After a two-session rally, front-month crude declined marginally in apparent profit-taking July 16 in mixed trading in the New York futures market while natural gas was little changed from a previous gain on warmer weather forecasts.
As for the broader market, analysts in the Houston office of Raymond James & Associates Inc. reported, “After an 8-day winning streak, the Standard & Poor’s 500 Index finally pulled back (albeit modestly) amid light trading volumes as investors awaited [Federal Reserve System Chairman] Ben Bernanke's semiannual 2-day testimony on monetary policy.”
At a House Financial Services committee hearing July 17, Bernanke said markets seem more stable since investors “are beginning to understand our message” of no “preset course” in the Fed’s proposal to reduce Treasury bond purchases. Stocks plunged when Bernanke said last month the Fed might reduce its $85 billion bond purchases this year. However, markets seemed to recover after he and other Fed officials said any reduction in the economic stimulation program would depend on the economy’s performance.
The Oil Service Index declined 1% July 16, but the SIG Oil Exploration & Production Index was up 0.5%.

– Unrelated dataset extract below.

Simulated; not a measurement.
{"formula": "Mg2SnS4", "space_group": "Pnma", "property": "phonon spectrum", "method": {"name": "harmonic phonons by finite displacements in r²SCAN", "program": "The DFT code for the forces and phonopy 4.13 for the interpolation, with our own scripts for the force constants and sums", "known_error": "In our tests of r²SCAN on insulators without moments, the highest optical frequency at Γ, without any longitudinal shift, was typically 1.3% from the measured one (91 crystals) and the entropy at 298 K 1.2% (62), with nine in ten within about 6 and 4%, but one soft polar mode was 30% too low."}, "notes": ["The force constants are from frozen waves at 8 distinct wavevectors, on a superlattice that is at least 12 Å across.", "The LO–TO splitting is from Born charges and ε∞ found by perturbation theory with r²SCAN.", "The optical frequencies at Γ are without the shift of the longitudinal modes.", "The sums over the modes are given whether or not the crystal survives to each temperature, and leave out anharmonicity and thermal expansion.", "An instability between the calculated wavevectors could be missed, as could a weak one to a uniform strain.", "The Debye temperature is that of a Debye spectrum with the same mean frequency, and can lie far from the usual one, which rests on the sound waves.", "The dispersion's lines are in the reciprocal axes of the conventional cell, and run from Γ up to the wave that doubles the primitive cell. A point with * is interpolated, which is least sure for the lowest branches, and can make a real mode imaginary. At ζ = 0 the longitudinal modes have their shift for that direction.", "Wavevectors q are in the reciprocal axes of the conventional cell.", "The values leave out spin–orbit coupling.", "The remaining notes are on the crystal's structure and ground state.", "The gap in r²SCAN is typically 20 to 30% too narrow, by our tests."], "values": {"has_imaginary_modes": false, "highest_frequency_cm-1": 421, "optical_frequencies_at_gamma_cm-1": [51, 61, 72, 76, 76, 80, 85, 87, 93, 94, 105, 109, 115, 117, 126, 132, 134, 140, 142, 146, 149, 152, 152, 156, 159, 164, 166, 168, 173, 178, 183, 183, 185, 186, 196, 198, 202, 209, 211, 215, 228, 230, 230, 231, 232, 241, 241, 244, 244, 245, 245, 247, 249, 256, 262, 262, 272, 275, 281, 300, 305, 306, 307, 312, 313, 344, 347, 348, 349, 354, 356, 360, 361, 362, 368, 371, 393, 395, 396, 397, 398], "highest_longitudinal_frequency_at_gamma_cm-1": 421, "frequencies_at_zone_boundary_cm-1": {"q = (1/2, 0, 0)": [34, 34, 35, 35, 60, 60, 75, 75, 81, 81, 93, 93, 101, 101, 119, 119, 119, 119, 121, 121, 143, 143, 145, 145, 150, 150, 162, 162, 165, 165, 172, 172, 178, 178, 181, 181, 197, 197, 213, 213, 216, 216, 216, 216, 224, 224, 230, 230, 242, 242, 243, 243, 247, 247, 249, 249, 261, 261, 272, 272, 288, 288, 299, 299, 306, 306, 321, 321, 346, 346, 348, 348, 357, 357, 358, 358, 368, 368, 395, 395, 396, 396, 400, 400], "q = (0, 1/2, 0)": [59, 59, 60, 60, 70, 70, 73, 73, 87, 87, 90, 90, 105, 105, 107, 107, 134, 134, 138, 138, 146, 146, 159, 159, 163, 163, 163, 163, 168, 168, 168, 168, 185, 185, 191, 191, 194, 194, 198, 198, 206, 206, 220, 220, 228, 228, 229, 229, 231, 231, 238, 238, 241, 241, 251, 251, 259, 259, 261, 261, 281, 281, 286, 286, 313, 313, 319, 319, 348, 348, 349, 349, 357, 357, 366, 366, 380, 380, 388, 388, 395, 395, 396, 396], "q = (0, 0, 1/2)": [60, 60, 63, 63, 70, 70, 77, 77, 83, 83, 95, 95, 106, 106, 109, 109, 113, 113, 132, 132, 150, 150, 152, 152, 157, 157, 163, 163, 165, 165, 172, 172, 178, 178, 181, 181, 190, 190, 196, 196, 204, 204, 216, 216, 224, 224, 227, 227, 228, 228, 243, 243, 248, 248, 248, 248, 259, 259, 266, 266, 287, 287, 305, 305, 311, 311, 321, 321, 350, 350, 352, 352, 355, 355, 363, 363, 368, 368, 372, 372, 393, 393, 405, 405], "q = (1/2, 1/2, 0)": [61, 61, 61, 61, 67, 67, 67, 67, 87, 87, 87, 87, 106, 106, 106, 106, 141, 141, 141, 141, 154, 154, 154, 154, 159, 159, 159, 159, 167, 167, 167, 167, 187, 187, 187, 187, 197, 197, 197, 197, 216, 216, 216, 216, 227, 227, 227, 227, 232, 232, 232, 232, 252, 252, 252, 252, 255, 255, 255, 255, 284, 284, 284, 284, 316, 316, 316, 316, 348, 348, 348, 348, 360, 360, 360, 360, 386, 386, 386, 386, 396, 396, 396, 396], "q = (1/2, 0, 1/2)": [62, 62, 70, 70, 72, 72, 74, 74, 84, 84, 95, 95, 104, 104, 107, 107, 115, 115, 139, 139, 145, 145, 146, 146, 158, 158, 161, 161, 172, 172, 173, 173, 175, 175, 178, 178, 188, 188, 198, 198, 208, 208, 214, 214, 226, 226, 226, 226, 227, 227, 244, 244, 247, 247, 248, 248, 259, 259, 268, 268, 290, 290, 302, 302, 311, 311, 321, 321, 350, 350, 352, 352, 355, 355, 363, 363, 368, 368, 372, 372, 396, 396, 402, 402], "q = (0, 1/2, 1/2)": [70, 70, 76, 76, 80, 80, 85, 85, 102, 102, 104, 104, 106, 106, 112, 112, 122, 122, 124, 124, 131, 131, 139, 139, 156, 156, 163, 163, 166, 166, 181, 181, 181, 181, 189, 189, 195, 195, 204, 204, 210, 210, 215, 215, 222, 222, 222, 222, 237, 237, 239, 239, 242, 242, 253, 253, 254, 254, 262, 262, 275, 275, 291, 291, 318, 318, 319, 319, 350, 350, 356, 356, 361, 361, 364, 364, 368, 368, 373, 373, 392, 392, 396, 396], "q = (1/2, 1/2, 1/2)": [70, 70, 70, 70, 83, 83, 83, 83, 103, 103, 103, 103, 112, 112, 112, 112, 120, 120, 120, 120, 138, 138, 138, 138, 158, 158, 158, 158, 172, 172, 172, 172, 182, 182, 182, 182, 203, 203, 203, 203, 216, 216, 216, 216, 220, 220, 220, 220, 239, 239, 239, 239, 245, 245, 245, 245, 256, 256, 256, 256, 286, 286, 286, 286, 319, 319, 319, 319, 353, 353, 353, 353, 363, 363, 363, 363, 370, 370, 370, 370, 394, 394, 394, 394]}, "dispersion_cm-1": {"(ζ, 0, 0)": {"ζ = 0": [0, 0, 0, 51, 61, 72, 76, 76, 80, 85, 87, 93, 94, 105, 109, 115, 117, 126, 132, 134, 140, 142, 146, 149, 152, 152, 156, 159, 164, 166, 168, 173, 178, 183, 183, 185, 186, 198, 198, 209, 211, 215, 216, 228, 230, 230, 231, 232, 241, 243, 244, 244, 245, 245, 247, 249, 260, 262, 262, 275, 281, 288, 304, 306, 307, 312, 313, 325, 344, 347, 347, 349, 354, 356, 360, 361, 368, 369, 393, 395, 396, 397, 398, 402], "ζ = 1/4*": [18, 18, 33, 46, 51, 74, 76, 76, 79, 84, 93, 93, 94, 105, 111, 117, 117, 125, 128, 129, 141, 143, 145, 146, 149, 154, 160, 160, 165, 166, 167, 175, 178, 179, 182, 183, 190, 199, 204, 210, 212, 215, 217, 225, 227, 229, 229, 230, 241, 242, 243, 244, 245, 247, 249, 249, 261, 261, 266, 274, 283, 290, 300, 306, 306, 307, 318, 324, 345, 347, 347, 349, 355, 357, 360, 360, 368, 368, 394, 395, 396, 397, 399, 402], "ζ = 1/2": [34, 34, 35, 35, 60, 60, 75, 75, 81, 81, 93, 93, 101, 101, 119, 119, 119, 119, 121, 121, 143, 143, 145, 145, 150, 150, 162, 162, 165, 165, 172, 172, 178, 178, 181, 181, 197, 197, 213, 213, 216, 216, 216, 216, 224, 224, 230, 230, 242, 242, 243, 243, 247, 247, 249, 249, 261, 261, 272, 272, 288, 288, 299, 299, 306, 306, 321, 321, 346, 346, 348, 348, 357, 357, 358, 358, 368, 368, 395, 395, 396, 396, 400, 400]}, "(0, ζ, 0)": {"ζ = 0": [0, 0, 0, 51, 61, 72, 76, 76, 80, 85, 87, 93, 95, 105, 109, 115, 117, 128, 134, 137, 140, 142, 146, 149, 152, 152, 156, 159, 164, 166, 173, 173, 178, 183, 183, 185, 186, 196, 201, 202, 209, 211, 215, 228, 230, 230, 232, 241, 241, 244, 244, 244, 245, 247, 249, 254, 256, 262, 262, 272, 275, 281, 300, 305, 307, 312, 313, 328, 344, 347, 347, 354, 356, 360, 361, 362, 368, 371, 393, 395, 396, 397, 397, 398], "ζ = 1/4*": [29, 31, 54, 60, 64, 73, 74, 80, 84, 84, 90, 91, 101, 109, 111, 111, 118, 121, 136, 138, 145, 145, 148, 150, 152, 159, 161, 164, 167, 167, 173, 180, 180, 185, 186, 187, 190, 191, 199, 204, 210, 210, 215, 219, 220, 229, 234, 238, 240, 240, 242, 242, 243, 244, 249, 252, 253, 260, 260, 271, 276, 283, 294, 295, 308, 312, 314, 326, 345, 348, 349, 352, 355, 360, 362, 368, 368, 378, 390, 395, 395, 395, 396, 397], "ζ = 1/2": [59, 59, 60, 60, 70, 70, 73, 73, 87, 87, 90, 90, 105, 105, 107, 107, 134, 134, 138, 138, 146, 146, 159, 159, 163, 163, 163, 163, 168, 168, 168, 168, 185, 185, 191, 191, 194, 194, 198, 198, 206, 206, 220, 220, 228, 228, 229, 229, 231, 231, 238, 238, 241, 241, 251, 251, 259, 259, 261, 261, 281, 281, 286, 286, 313, 313, 319, 319, 348, 348, 349, 349, 357, 357, 366, 366, 380, 380, 388, 388, 395, 395, 396, 396]}, "(0, 0, ζ)": {"ζ = 0": [0, 0, 0, 51, 61, 72, 76, 76, 80, 85, 87, 93, 94, 105, 109, 115, 117, 126, 132, 134, 140, 143, 146, 149, 152, 152, 156, 159, 164, 166, 168, 173, 178, 183, 183, 185, 186, 196, 198, 202, 210, 211, 215, 228, 230, 230, 231, 232, 241, 244, 244, 245, 245, 247, 249, 254, 256, 262, 272, 274, 275, 300, 305, 306, 307, 312, 313, 324, 344, 347, 347, 349, 354, 356, 360, 361, 362, 371, 375, 393, 395, 397, 398, 421], "ζ = 1/4*": [35, 38, 59, 70, 71, 71, 73, 77, 82, 89, 90, 93, 96, 96, 108, 114, 115, 124, 125, 139, 141, 142, 147, 149, 151, 152, 156, 163, 164, 165, 172, 173, 177, 180, 181, 183, 184, 201, 203, 205, 208, 211, 212, 218, 219, 227, 229, 230, 239, 241, 243, 243, 248, 248, 252, 255, 256, 262, 266, 269, 275, 296, 299, 308, 309, 314, 316, 323, 346, 348, 350, 351, 354, 359, 360, 362, 367, 370, 370, 382, 394, 396, 401, 416], "ζ = 1/2": [60, 60, 63, 63, 70, 70, 77, 77, 83, 83, 95, 95, 106, 106, 109, 109, 113, 113, 132, 132, 150, 150, 152, 152, 157, 157, 163, 163, 165, 165, 172, 172, 178, 178, 181, 181, 190, 190, 196, 196, 204, 204, 216, 216, 224, 224, 227, 227, 228, 228, 243, 243, 248, 248, 248, 248, 259, 259, 266, 266, 287, 287, 305, 305, 311, 311, 321, 321, 350, 350, 352, 352, 355, 355, 363, 363, 368, 368, 372, 372, 393, 393, 405, 405]}}, "density_of_states": {"bin_width_cm-1": 25, "percent_of_modes": [0, 1, 6, 7, 7, 7, 10, 8, 8, 11, 6, 4, 5, 2, 10, 5, 1]}, "mean_frequency_cm-1": 218, "mean_frequency_by_element_cm-1": {"Mg": 213, "Sn": 151, "S": 238}, "debye_temperature_of_the_mean_frequency_K": 419, "widest_gap_cm-1": 16, "branch_groups": [{"branches": 68, "range_cm-1": [0, 328], "kinetic_energy_percent": {"S": 52, "Mg": 34, "Sn": 14}}, {"branches": 16, "range_cm-1": [344, 421], "kinetic_energy_percent": {"S": 81, "Sn": 14}}], "zero_point_energy_meV_per_atom": 40.6, "vibrational_free_energy_meV_per_atom": {"50 K": 40, "100 K": 38, "200 K": 23, "298 K": -1, "600 K": -118, "1000 K": -331}, "vibrational_entropy_J_per_K_mol_atoms": {"50 K": 2.3, "100 K": 8.2, "200 K": 19.6, "298 K": 28.1, "600 K": 44.6, "1000 K": 57.1}, "isochoric_heat_capacity_J_per_K_mol_atoms": {"50 K": 4.9, "100 K": 12.5, "200 K": 20.0, "298 K": 22.4, "600 K": 24.3, "1000 K": 24.7}, "isochoric_specific_heat_at_298_K_J_per_g_K": 0.531, "mean_on_site_force_constant_N_per_m": {"Mg": 73, "Sn": 254, "S": 125}, "rms_displacement_along_one_axis_at_298_K_Å": {"Mg": 0.111, "Sn": 0.093, "S": 0.098}, "rms_displacement_along_one_axis_at_0_K_Å": {"Mg": 0.062, "Sn": 0.038, "S": 0.053}, "rms_displacement_by_axis_at_298_K_Å": {"Mg": {"a": 0.113, "b": 0.114, "c": 0.107}, "Sn": {"a": 0.099, "b": 0.099, "c": 0.079}, "S": {"a": 0.1, "b": 0.102, "c": 0.093}}}, "measured": ["Measured: highest zone-centre phonon 400 cm⁻¹ (Raman)."], "structure": {"cell": {"a": 13.011, "b": 7.541, "c": 6.242}, "sites": [["Mg", "4a", 0, 0, 0], ["Mg", "4c", 0.2306, 0.25, 0.4987], ["Sn", "4c", 0.41, 0.25, 0.9247], ["S", "4c", 0.0752, 0.25, 0.7511], ["S", "4c", 0.4078, 0.25, 0.3036], ["S", "8d", 0.1683, 0.5041, 0.2428]], "relaxed_in": "r²SCAN", "starting_structure": "a calculated one from the Materials Project"}, "ground_state": {"method": "r²SCAN", "program": "dft", "energy_above_hull_meV_per_atom": 10, "magnetic_order": "none"}, "notes_on_the_results": {"notes": ["The zone's boundary is listed only where a wave doubles the cell. The softest mode there has 45% of its kinetic energy on Sn, 40% on S and 15% on Mg, and moves the atoms mostly along b."]}, "run_times": {"this_property": ["r²SCAN single point (28 atoms, 32 k-points): 41 s on 4 vCPUs (AMD EPYC).", "r²SCAN single point, 114 runs: from 14 s (28 atoms, 32 k-points) to 46 s (56 atoms, 16 k-points) on 16 vCPUs, summing to 55 min.", "r²SCAN DFPT permittivity and Born charges with their ground state (28 atoms, 24 k-points, further k-points of its own for the field's response): 74 s on 16 vCPUs (AMD EPYC).", "phonopy, phonon spectrum and thermal properties from given force constants (28 atoms): 9 s on 4 vCPUs (Intel Xeon).", "phonopy, phonon density of states from given force constants (28 atoms): 2 s on 4 vCPUs (Intel Xeon).", "phonopy, phonon dispersion from given force constants (28 atoms): 2 s on 4 vCPUs (Intel Xeon).", "Together these used 15 vCPU-hours."]}}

The Energy Information Administration said July 17 commercial US crude inventories fell 6.9 million bbl to 367 million bbl in the week ended July 12, far below Wall Street’s consensus for a 2 million bbl drop. Yet crude inventories remain above average for this time of year. Gasoline stocks jumped 3.1 million bbl to 224.1 million bbl last week, opposite market expectations of a 1.5 million bbl decline. Both finished gasoline and blending components increased, with total gasoline inventory well above average. Distillate fuel inventories climbed 3.9 million bbl, more than twice the 1.5 million bbl gain analysts expected.
Imports of crude into the US grew by 189,000 b/d to 7.7 million b/d last week. In the 4 weeks through July 12, US imports of crude averaged 7.7 million b/d, down 1.1 million b/d from the comparable period in 2012. Gasoline imports last week averaged 717,000 b/d while distillate fuel imports averaged 130,000 b/d.
The input of crude into US refineries increased 119,000 b/d to 16.2 million b/d last week with units operating at 92.8% of capacity. Gasoline production decreased to 9 million b/d; distillate fuel production increased to 5.1 million b/d.
The August contract for benchmark US light, sweet crudes declined 32¢ to $106/bbl July 16 after gaining in the previous two sessions on the New York Mercantile Exchange. The September contract decreased 23¢ to $105.59/bbl. On the US spot market, West Texas Intermediate at Cushing, Okla., also was down 32¢ to $106/bbl.
Heating oil for August delivery however increased 2.08¢ to $3.05/gal on NYMEX. Reformulated stock for oxygenate blending for the same month rose 3.14¢ to $3.13/gal.
The August natural gas contract inched up 0.3¢ but closed essentially unchanged at a rounded $3.68/MMbtu on NYMEX. On the US spot market, gas at Henry Hub, La., dipped 0.6¢ to $3.67/MMbtu.
In London, the August IPE contract for North Sea Brent gained 31¢ to $109.40/bbl. Gas oil for August advanced $3.75 to $919.75/tonne.
The average price for the Organization of Petroleum Exporting Countries’ basket of 12 benchmark crudes was up 8¢ to $105.39/bbl.